Hartwig attributes his longevity to staying injury-free, if not pain-free.

“My body hurts all the time,” said Hartwig, who lives in Jonesboro, Ark. “Nothing’s broken. I don’t have any injuries, but little things hurt all the time.”

After falling short of the Olympic team in 2004, Hartwig said there was no way he’d be back this year. It wasn’t that he wanted to quit — he just didn’t think he’d still be competitive.

“I never thought, as a 36-year-old, that it would be possible to be anywhere close to this level as a 40-year-old,” he said. “Yet I attribute my success as a 40-year-old to the fact that I just never quit.”

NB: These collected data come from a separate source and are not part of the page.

Formula & Symmetry & System & Functional & Remark & Result \\
\hline
LiBaAs & P$\bar{6}$m2 & La substituting for Ba, under the most favorable growth conditions for the defect & ML-r2SCAN+rVV10 with HSE06 band edges & further charges may be stable & formation energy with Fermi level in mid gap 0.0 eV \\
Ba$_{2}$ZnSb$_{2}$ & Ibam & Gd substituting for Ba, under the most favorable growth conditions for the defect & ML-r2SCAN+rVV10 with HSE06 band edges & further charges may be stable & formation energy with Fermi level in mid gap 0.7 eV \\
AgGaSe2 & I-42d & Ag on Ga's site, in the growth that favours it most & ML-r2SCAN with HSE06 band edges & further charges may be stable & formation energy with Fermi level in mid gap 0.9 eV \\
Ag$_{2}$SnTe$_{2}$Se & Cmc2$_{1}$ & O interstitial & an ML model of the study of a defect (r2SCAN+rVV10, against HSE06's band edges) & further charges may be stable & defect's formation energy in mid-gap, under the growth that favours it 1.4 eV \\
ordered Ba$_{0.5}$Ca$_{0.5}$ZnOSe & P3m1 & Zn vacancy defect, under the most favorable growth conditions for the defect & ML-r2SCAN with HSE06 band edges & further charges may be stable & formation energy with Fermi level in mid gap 1.8 eV \\
tin tetrabromide & P2$_{1}$/c & Se substituting for Br & an ML model of the study of a defect (r2SCAN+rVV10, against HSE06's band edges) & further charges may be stable & defect's formation energy in mid-gap, under the growth that favours it 1.3 eV \\
Tl$_{7}$AlP$_{8}$ & P$\bar{1}$ & antisite Al on the Tl sublattice, under the most favorable growth conditions for the defect & ML-r2SCAN+rVV10 with HSE06 band edges & further charges may be stable & formation energy with Fermi level in mid gap 0.8 eV \\
gallium(III) oxide & C2/m & H interstitial & an ML model of the study of a defect (r2SCAN, against HSE06's band edges) & further charges may be stable & defect's formation energy in mid-gap, under the growth that favours it 0.0 eV \\
Sr3InP3 & Cmce & Li on Sr's site, in the growth that favours it most & ML-r2SCAN+rVV10 with HSE06 band edges & further charges may be stable & formation energy with Fermi level in mid gap 1.2 eV \\
Sr$_{2}$Sn & Pnma & Tc substituting for Sn, under the most favorable growth conditions for the defect & ML-r2SCAN with HSE06 band edges & further charges may be stable & formation energy with Fermi level in mid gap 1.7 eV \\
Sr$_{2}$ZrGeO$_{6}$ & I4/m & H interstitial & an ML model of the study of a defect (r2SCAN, against HSE06's band edges) & further charges may be stable & defect's formation energy in mid-gap, under the growth that favours it 1.6 eV \\
Cu$_{2}$ZnSiTe$_{4}$ & I$\bar{4}$2m & H interstitial, under the most favorable growth conditions for the defect & ML-r2SCAN+rVV10 with HSE06 band edges & further charges may be stable & formation energy with Fermi level in mid gap 1.6 eV \\
ordered Li$_{2}$Cd$_{0.5}$Zn$_{0.5}$S$_{2}$ & P$\bar{4}$2m & Mg substituting for Li & an ML model of the study of a defect (r2SCAN, against HSE06's band edges) & further charges may be stable & defect's formation energy in mid-gap, under the growth that favours it 0.0 eV \\
Ca$_{3}$In$_{2}$Ge$_{3}$TeRh$_{2}$Se$_{9}$ & C2 & antisite In on the Rh sublattice, under the most favorable growth conditions for the defect & ML-r2SCAN with HSE06 band edges & further charges may be stable & formation energy with Fermi level in mid gap 1.4 eV \\
kanonaite (MnAlSiO$_{5}$) & - & O vacancy defect, under the most favorable growth conditions for the defect & ML-r2SCAN with HSE06 band edges & further charges may be stable & formation energy with Fermi level in mid gap 1.9 eV \\
Rb$_{3}$H$_{3}$P$_{2}$O$_{8}$ & C2/m & antisite H on the Rb sublattice, under the most favorable growth conditions for the defect & ML-r2SCAN with HSE06 band edges & further charges may be stable & formation energy with Fermi level in mid gap 1.1 eV \\
ordered Mg$_{0.125}$Cd$_{0.875}$Te & F$\bar{4}$3m & Li substituting for Cd, under the most favorable growth conditions for the defect & ML-r2SCAN+rVV10 with HSE06 band edges & further charges may be stable & formation energy with Fermi level in mid gap 0.2 eV \\
Sc$_{2}$GaO$_{4}$ & R3m & Sm substituting for Ga, under the most favorable growth conditions for the defect & ML-r2SCAN with HSE06 band edges & further charges may be stable & formation energy with Fermi level in mid gap 1.7 eV \\
Nb3Ga6C3N7 & P1 & N vacancy, in the growth that favours it most & ML-r2SCAN with HSE06 band edges & further charges may be stable & formation energy with Fermi level in mid gap 0.9 eV \\
GaAlSb2 & P-4m2 & Al on Ga's site, in the growth that favours it most & ML-r2SCAN+rVV10 with HSE06 band edges & further charges may be stable & formation energy with Fermi level in mid gap 0.0 eV \\
lanthanum indate & Pnma & Sn substituting for In, under the most favorable growth conditions for the defect & ML-r2SCAN with HSE06 band edges & further charges may be stable & formation energy with Fermi level in mid gap -0.7 eV \\
LaTbO$_{2}$Te & I4mm & H interstitial & an ML model of the study of a defect (r2SCAN, against HSE06's band edges) & further charges may be stable & defect's formation energy in mid-gap, under the growth that favours it 1.4 eV \\
Sr3In2S6 & C2/c & In vacancy, in the growth that favours it most & ML-r2SCAN with HSE06 band edges & further charges may be stable & formation energy with Fermi level in mid gap 1.5 eV \\
Ge4SbPTe4 & R3m & Sb on Te's site, in the growth that favours it most & ML-r2SCAN with HSE06 band edges & further charges may be stable & formation energy with Fermi level in mid gap 0.1 eV \\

Manson has jumped in excess of 18 feet every year since 1985, hooked on the fun of it.

“You run down and you have a big takeoff, then you swing your body up to vertical, then you have all this energy stored up in the pole and in the momentum of your body,” Manson said. “Then it all comes together when the pole launches you off the top. When you do it right, it’s just a real thrill.”

Hartwig was second at the Olympic Trials. Brad Walker, who was third, won the gold medal at the world championships last year and is considered the favorite here, coming into the meet with the best vault in the world this year, 19-93/4. Qualifications are today.

Hartwig’s best this year is 18-8-3/4.

“I enjoy not only the training, the competition, the travel, just being around all the other pole vaulters,” Hartwig said. “My best friends in the world are the other vaulters. If I could go 10 more years, I would.”